Sitting at the foothills of Great Smoky Mountains National Park, Knoxville, Tenn., is like the Little Engine That Could. It keeps chugging and chugging, offering more live music, fun outdoor activities and crazy good restaurants. The "Scruffy City," as locals call it, has a respect for historic architecture and continues to protect and preserve areas such as the vibrant downtown. Gone are the days when orange-and-white college football was its best offering; Knoxville has earned its own stripes and colors.
Marfa, Marfa, Marfa
A lot of people think there’s no reason to go anywhere in Texas except maybe Austin, Dallas, San Antonio … let alone West Texas. We’re here to enlighten you: Go to Marfa. You may recognize this sleepy kitschy dust bowl from “No Country for Old Men” or “There Will Be Blood.” It’s got a unique art scene, a film festival, a groovy resort called El Cosmico and less than 2,300 residents. About an hour and a half north of the Big Bend National Park, one of the most remote and overlooked parks on the NPS roster, Marfa is your stop for one last look at civilization.

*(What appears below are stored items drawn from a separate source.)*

Mg-Zn-Ga compound Mg4Zn3Ga (space group R-3m) by r2SCAN → cell volume per atom 17.7 Å³ per atom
First-principles data

| Compound | Space group | Case | Method | Remark | Result |
|---|---|---|---|---|---|
| ScRuP | P-62m | p-type conduction | r2SCAN + spin-orbit coupling | The undoped crystal's own electrons and holes change the coefficient by 10 μV/K or more up to 10²¹ per cm³ at 300 K, up to 10²¹ at 600 K and up to 10²¹ at 900 K, and the second set's often at heavier doping and lower temperature too. Those values, of which some even have their sign reversed, hang on the overlap, and on giving electrons and holes the same relaxation time. r2SCAN can close a real gap. HSE06 gives these bands no gap | Seebeck coefficient at 600 K (doping 1e+18 per cm³) -1 μV/K; Seebeck coefficient at 600 K (doping 1e+19 per cm³) -1 μV/K; Seebeck coefficient at 600 K (doping 1e+20 per cm³) -1 μV/K; Seebeck coefficient at 600 K (doping 1e+21 per cm³) -3 μV/K |
| RbH2PO2 | Pnma | holes | r2SCAN + spin-orbit coupling | The holes are so heavy that they may hop rather than move in bands, which the calculation assumes | Seebeck coefficient at 600 K (doping 1e+18 per cm³) 806 μV/K; Seebeck coefficient at 600 K (doping 1e+19 per cm³) 607 μV/K; Seebeck coefficient at 600 K (doping 1e+20 per cm³) 408 μV/K; Seebeck coefficient at 600 K (doping 1e+21 per cm³) 205 μV/K |
| YSc3S6 | P2_1/m | n-type conduction | r2SCAN + spin-orbit coupling | The undoped crystal's own electrons and holes change the coefficient by 10 μV/K or more up to 10¹⁸ per cm³ at 900 K, and the second set's often at heavier doping and lower temperature too. Those values hang on the gap, and on giving electrons and holes the same relaxation time. r2SCAN usually makes a gap too narrow. HSE06 gives these bands a gap of 1.55 eV | Seebeck coefficient at 600 K (doping 1e+18 per cm³) -578 μV/K; Seebeck coefficient at 600 K (doping 1e+19 per cm³) -380 μV/K; Seebeck coefficient at 600 K (doping 1e+20 per cm³) -189 μV/K; Seebeck coefficient at 600 K (doping 1e+21 per cm³) -41 μV/K |
| Ba2Ag2HfSe5 | C2/m | p-type conduction | HSE06 + spin-orbit coupling | - | Seebeck coefficient at 600 K (doping 1e+18 per cm³) 487 μV/K; Seebeck coefficient at 600 K (doping 1e+19 per cm³) 293 μV/K; Seebeck coefficient at 600 K (doping 1e+20 per cm³) 129 μV/K; Seebeck coefficient at 600 K (doping 1e+21 per cm³) 61 μV/K |
| RbPt2S3 | R-3m | n-type conduction | HSE06 + spin-orbit coupling | - | Seebeck coefficient at 600 K (doping 1e+18 per cm³) -622 μV/K; Seebeck coefficient at 600 K (doping 1e+19 per cm³) -424 μV/K; Seebeck coefficient at 600 K (doping 1e+20 per cm³) -232 μV/K; Seebeck coefficient at 600 K (doping 1e+21 per cm³) -76 μV/K |
| Ca3Al2N4 | C2/c | p-type conduction | r2SCAN + spin-orbit coupling | - | Seebeck coefficient at 600 K (doping 1e+18 per cm³) 675 μV/K; Seebeck coefficient at 600 K (doping 1e+19 per cm³) 477 μV/K; Seebeck coefficient at 600 K (doping 1e+20 per cm³) 284 μV/K; Seebeck coefficient at 600 K (doping 1e+21 per cm³) 119 μV/K |
| CrO2F2 | P2_1/c | p-type conduction | r2SCAN + spin-orbit coupling | The holes are so heavy that they may hop rather than move in bands, which the calculation assumes | Seebeck coefficient at 600 K (doping 1e+18 per cm³) 863 μV/K; Seebeck coefficient at 600 K (doping 1e+19 per cm³) 665 μV/K; Seebeck coefficient at 600 K (doping 1e+20 per cm³) 466 μV/K; Seebeck coefficient at 600 K (doping 1e+21 per cm³) 266 μV/K |
| Ba(N3)Cl | P21/m | holes | HSE06 + spin-orbit coupling | The holes are so heavy that they may hop rather than move in bands, which the calculation assumes | Seebeck coefficient at 600 K (doping 1e+18 per cm³) 834 μV/K; Seebeck coefficient at 600 K (doping 1e+19 per cm³) 636 μV/K; Seebeck coefficient at 600 K (doping 1e+20 per cm³) 437 μV/K; Seebeck coefficient at 600 K (doping 1e+21 per cm³) 238 μV/K |
| Al4SiO8 | C2/m | n-type conduction | HSE06 + spin-orbit coupling | - | Seebeck coefficient at 600 K (doping 1e+18 per cm³) -469 μV/K; Seebeck coefficient at 600 K (doping 1e+19 per cm³) -274 μV/K; Seebeck coefficient at 600 K (doping 1e+20 per cm³) -107 μV/K |
| LaAl3O6 | C2/c | n-type conduction | r2SCAN + spin-orbit coupling | - | Seebeck coefficient at 600 K (doping 1e+18 per cm³) -490 μV/K; Seebeck coefficient at 600 K (doping 1e+19 per cm³) -294 μV/K; Seebeck coefficient at 600 K (doping 1e+20 per cm³) -121 μV/K |
| Mg2SeS | R-3m | holes | r2SCAN + spin-orbit coupling | - | Seebeck coefficient at 600 K (doping 1e+18 per cm³) 604 μV/K; Seebeck coefficient at 600 K (doping 1e+19 per cm³) 407 μV/K; Seebeck coefficient at 600 K (doping 1e+20 per cm³) 224 μV/K; Seebeck coefficient at 600 K (doping 1e+21 per cm³) 97 μV/K |
| YGa2BO6 | C2/c | holes | HSE06 + spin-orbit coupling | - | Seebeck coefficient at 600 K (doping 1e+18 per cm³) 776 μV/K; Seebeck coefficient at 600 K (doping 1e+19 per cm³) 578 μV/K; Seebeck coefficient at 600 K (doping 1e+20 per cm³) 382 μV/K; Seebeck coefficient at 600 K (doping 1e+21 per cm³) 197 μV/K |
Computed values

When the (11-20) surface of GaAl4As5 in R3m (4.1 Å film) is calculated with GGA-PBE, the specific surface energy is 0.54 J/m2.

We ran PET-OMAD-S (machine-learned potential) on β-germanium(IV) nitride(0001) surface (film thickness 4.6 Å) and found that its specific surface energy is 2.17 J/m2.

We ran GGA-PBE on ScInO3(11-20) surface in R3c (film thickness 8.2 Å) and found that its specific surface energy is 1.24 J/m2.

When Cu5Co(001) surface in P2/m (film thickness 12.4 Å) is calculated with GGA-PBEsol, the specific surface energy is 1.70 J/m2.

Or how civilization looked about 30 years ago, depending on one’s perspective.
What was founded as Camp Collins in 1864, Ft. Collins is home to Colorado State University and a burgeoning brewery scene. The college town has since attracted musicians, artists, hucksters, entrepreneurs and ski bums. All enjoy the town’s proximity to the majestic Rocky Mountain National Park and myriad outdoor activities such as mountain biking, hiking and rock climbing as well as music festivals and farmer’s markets.
Considered the gateway town to Joshua Tree National Park, Palm Springs oozes cool. Frank Sinatra put the sleepy desert town on the map and once shared the grooviest pad with Ava Gardner. Hey, you can even rent it should you have the bones, baby. It’s got great thrift store shopping, film festivals, MCM home tours and detox spas. The only thing you’ll want for is more time.
Located near the Smoky Mountains and at the Blue Ridge foothills, Asheville, N.C. is one of the hippest towns below the Mason-Dixon. The downtown and River Arts districts, outdoor activities and world-class cuisine attract thousands of new and repeat visitors each year. And of course, we’ll always have the Biltmore.